I guess this is caused by unpartitioned_event_horizon(): https://github.com/ansible/awx/blob/fc0b58fd0472b732f36702431896d6d00d78dd19/awx/api/views/__init__.py#L130-L136 Maybe the error that Django throws here changed and the except ProgrammingError doesn't catch that anymore?

Or rather, Django seems to internally repeat the query (see extended Postgres log). The first try might have resulted in a ProgrammingError, but the second results in a different reaction from Postgres (because the transaction has to be rolled back first) and hence throws a different exception.

jplitza commented 12 months ago

Actually, the catching of the ProgrammingError works as intended. The only problem is that at some earlier point, a transaction was started, which isn't rolled back when the statement fails.

Inserting a transaction.rollback() in the except block doesn't work either, because:

django.db.transaction.TransactionManagementError: This is forbidden when an 'atomic' block is active.

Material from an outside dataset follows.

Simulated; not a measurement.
{"series": "The resistance of grain boundaries in Au (fcc): the misorientation of the (111) twin, on other planes through [1-10]", "what_changes": "the plane's inclination to (111). A member keeps its usual name, which may be another description of the same boundary.", "about": "These values are gathered from the members' own records, and the series may have further members that aren't given here. A pair of members is compared in the methods that have both. The methods disagree on it if two put it in opposite orders, each by more than any stated margin, and it's otherwise too close to tell if one is within that margin. Signs are counted likewise. A percentage is null where the mean size is within the margin. Agreement between methods doesn't show that they're right.", "quantities": [{"quantity": "the specific resistance at 300 K, in fΩ m²", "methods_and_checks": ["Landauer transmission from plane-wave DFT, in r²SCAN, PBEsol, LAK (the meta-GGA of Lebeda, Aschebrock and Kümmel) and PBEsol+SOC (with spin–orbit coupling), across one flat, ordered boundary that r²SCAN relaxed from potentials' proposals. The resistance leaves out the perfect crystals' ballistic one. This method missed its lab check. As a share of what measured polycrystals show for each boundary crossed, which is itself uncertain by up to twofold, the median resistance of clean coincidence boundaries was about 90% in Al, 20% in Cu and 20% in Ni. Against less certain measurements it was about 50% in Au and 80% in Mo. Aluminium's coherent twin resisted 9 times as much as in its one measurement, in each of two programs. Earlier studies by this method missed too, as real boundaries in bulk metals resisted more than the calculated ones."], "members": [{"member": "Σ3 (111)[1-10] symmetric tilt boundary, at 0.0°", "r²SCAN": 0.0324, "PBEsol": 0.0403, "LAK": 0.0278, "PBEsol+SOC": 0.0536}, {"member": "Σ3 (441)/(225)[1-10] asymmetric tilt boundary, at 25.2°", "r²SCAN": 0.113, "PBEsol": 0.12, "LAK": 0.107, "PBEsol+SOC": 0.133}, {"member": "Σ3 (771)/(113)[1-10] asymmetric tilt boundary, at 29.5°", "r²SCAN": 0.126, "PBEsol": 0.133, "LAK": 0.119, "PBEsol+SOC": 0.147}, {"member": "Σ3 (110)/(114)[1-10] asymmetric tilt boundary, at 35.3°", "r²SCAN": 0.144, "PBEsol": 0.151, "LAK": 0.137, "PBEsol+SOC": 0.165}, {"member": "Σ3 (55-1)/(117)[1-10] asymmetric tilt boundary, at 43.3°", "r²SCAN": 0.17, "PBEsol": 0.177, "LAK": 0.162, "PBEsol+SOC": 0.191}, {"member": "Σ3 (22-1)/(001)[1-10] asymmetric tilt boundary, at 54.7°", "r²SCAN": 0.199, "PBEsol": 0.208, "LAK": 0.188, "PBEsol+SOC": 0.224}, {"member": "Σ3 (77-5)/(-1 -1 11)[1-10] asymmetric tilt boundary, at 62.1°", "r²SCAN": 0.212, "PBEsol": 0.224, "LAK": 0.199, "PBEsol+SOC": 0.243}, {"member": "Σ3 (11-1)/(-1-15)[1-10] asymmetric tilt boundary, at 70.5°", "note": "A lower candidate was set aside, since its grains had distorted to their middles or its relaxation hadn't ended.", "r²SCAN": 0.236, "PBEsol": 0.25, "LAK": 0.221, "PBEsol+SOC": 0.273}, {"member": "Σ3 (55-7)/(-1-13)[1-10] asymmetric tilt boundary, at 80.0°", "note": "A lower candidate was set aside, since its grains had distorted to their middles or its relaxation hadn't ended. The bicrystal in which it was searched was distorted even in its grains' middles, so thicker grains may have another form.", "r²SCAN": 0.243, "PBEsol": 0.259, "LAK": 0.225, "PBEsol+SOC": 0.285}, {"member": "Σ3 (112)[1-10] symmetric tilt boundary, at 90.0°", "r²SCAN": 0.195, "PBEsol": 0.205, "LAK": 0.186, "PBEsol+SOC": 0.226}], "agreement": {"margin": 0.02, "all methods": {"on_each_member's_sign": {"agree": 10, "disagree": 0}, "on_each_pair's_order": {"agree": 39, "disagree": 0, "too_close_to_tell": 6}}, "PBEsol against r²SCAN": {"on_each_member's_sign": {"agree": 10, "disagree": 0}, "on_each_pair's_order": {"agree": 39, "disagree": 0, "too_close_to_tell": 6}, "mean_difference": 0.00969, "mean_absolute_difference_as_percent_of_the_mean_size": 5.8, "mean_absolute_difference_in_changes_between_members_as_percent_of_their_mean_size": 4.9}, "LAK against r²SCAN": {"on_each_member's_sign": {"agree": 10, "disagree": 0}, "on_each_pair's_order": {"agree": 39, "disagree": 0, "too_close_to_tell": 6}, "mean_difference": -0.00986, "mean_absolute_difference_as_percent_of_the_mean_size": 5.9, "mean_absolute_difference_in_changes_between_members_as_percent_of_their_mean_size": 6.7}, "PBEsol+SOC against r²SCAN": {"on_each_member's_sign": {"agree": 10, "disagree": 0}, "on_each_pair's_order": {"agree": 39, "disagree": 0, "too_close_to_tell": 6}, "mean_difference": 0.027, "mean_absolute_difference_as_percent_of_the_mean_size": 16.2, "mean_absolute_difference_in_changes_between_members_as_percent_of_their_mean_size": 11.7}}}]}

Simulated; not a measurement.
{"formula": "Ag3RuI2F6", "space_group": "C2/m", "property": "magnetic ordering temperature, exchange couplings and magnons", "method": {"name": "r²SCAN fit to collinear orders' energies, with a classical Monte Carlo", "program": "The DFT code and UppASD 6.0.2", "known_error": "On insulators in our tests, it came within a quarter of the measured ordering temperature for 8 of 17, and was mostly too high."}, "notes": ["The couplings are from the energies of collinear orders, with the relaxed crystal held. 10 runs were made, in cells of up to 24 atoms. The k-meshes have 40 to 48 points.", "They are fitted to E = −Σ J e·e over pairs of unit vectors, so a positive J favours parallel spins. There are 5 couplings, out to 9.1 Å, which take in those of longer bonds. They have as many terms as there are energies, so nothing tests the fit.", "The Curie–Weiss temperature is much rougher than an ordering temperature, and can have the wrong sign where couplings compete.", "A coupling's neighbours are the number of such pairs that an atom of its first site has, on average.", "With the same couplings, quantum spins S would have mean-field and Curie–Weiss temperatures (S + 1)/S times as large as these classical ones.", "The values leave out spin–orbit coupling.", "The remaining notes are on the crystal's structure and ground state.", "The magnetic orders were compared without spin–orbit coupling, which is strong on Ru, and can change which is lowest.", "r²SCAN can choose the wrong magnetic order, or give one to a crystal that really has none."], "caution": "Some of these results are doubtful; see the notes after them.", "structure": {"cell": {"a": 13.826, "b": 7.196, "c": 4.909, "beta": 91.54}, "sites": [["Ag", "2a", 0, 0, 0], ["Ag", "4f", 0.25, 0.25, 0.5], ["Ru", "2d", 0, 0.5, 0.5], ["I", "4i", 0.1915, 0, 0.1189], ["F", "4i", 0.3868, 0, 0.7034], ["F", "8j", 0.0564, 0.3133, 0.7198]], "relaxed_in": "r²SCAN", "starting_structure": "a calculated one from the Alexandria database"}, "values": {"neel_temperature_K": null, "mean_field_temperature_K": 11, "curie_weiss_temperature_K": -17, "model_keeps_the_order": true, "magnon_bandwidth_meV": 2.5, "fastest_magnon_speed_km_per_s": 2.2, "mean_spins_with_what_they_induce_μB": {"Ru": 3.0}, "chief_couplings": [{"pair": "Ru–Ru", "distance_Å": 4.91, "neighbours": 2, "spins": "opposed", "J_meV": -0.28}, {"pair": "Ru–Ru", "distance_Å": 7.2, "neighbours": 2, "spins": "parallel", "J_meV": -0.12}, {"pair": "Ru–Ru", "distance_Å": 7.79, "neighbours": 4, "spins": "opposed", "J_meV": -0.77}, {"pair": "Ru–Ru", "distance_Å": 8.71, "neighbours": 4, "spins": "opposed", "J_meV": -0.02}, {"pair": "Ru–Ru", "distance_Å": 9.11, "neighbours": 4, "spins": "parallel", "J_meV": -0.13}]}, "ground_state": {"method": "r²SCAN", "program": "dft", "energy_above_hull_meV_per_atom": 0, "magnetic_order": "antiferromagnetic"}, "notes_on_the_results": {"notes": ["All of one atom's couplings add up to: Ru +2.95 meV. In such a sum each counts as positive where it favours this order. In the model, parallel spins lie 3.7 meV per spin above this order, with the structure held.", "In the model this order is stable against every small turn, so no spiral, canting or other order lies lower.", "In a classical Monte Carlo (UppASD) it orders at 6.3 K, against 11 K in mean field. In one direction the order has next to no stiffness, so the Monte Carlo's figure depends much on the shape of the sample that was simulated, and isn't given as a value.", "The magnons are from linear spin-wave theory without anisotropy. The long waves' speed in the slowest direction couldn't be settled.", "The remaining notes are on the crystal's structure and ground state.", "The ground state's band edges weren't searched for again with spin–orbit coupling, so its gap with that may be too wide.", "Without a U, the gap in r²SCAN of a compound with moments on an open d shell can be several times too narrow."]}, "run_times": {"this_property": ["r²SCAN single point, 10 runs (24 atoms, spin-polarised): from 14 s (45 k-points) to 41 s (40 k-points) on 16 vCPUs, summing to 4.0 min.", "UppASD, classical Heisenberg Monte Carlo temperature scan with the model's ground state and spin waves (2 spins and 16 couplings per cell, supercells of some thousands of spins): 21 s on 16 vCPUs (Intel Xeon).", "Together these used 69 vCPU-minutes."]}}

So as a workaround, I now first check if the table exists:

def unpartitioned_event_horizon(cls):
    if f'_unpartitioned_{cls._meta.db_table}' not in connection.introspection.table_names():
        return 0
    with connection.cursor() as cursor:
        cursor.execute(f'SELECT MAX(id) FROM _unpartitioned_{cls._meta.db_table}')
        return cursor.fetchone()[0] or -1

I don't know whether this actually works when the unpartitioned table is present, but it works for me. :wink:

fosterseth commented 11 months ago

@AlanCoding is suggestion we modify the select statement to do the table introspection

e.g.

select case when EXISTS (SELECT * FROM INFORMATION_SCHEMA.TABLES WHERE TABLE_NAME = 'params')
then (select par_val from params where par_name='DBALIAS') else (select 'NOTABLE') end as DBAlias;
AlanCoding commented 11 months ago

This is a high priority item, I will try to look at it today.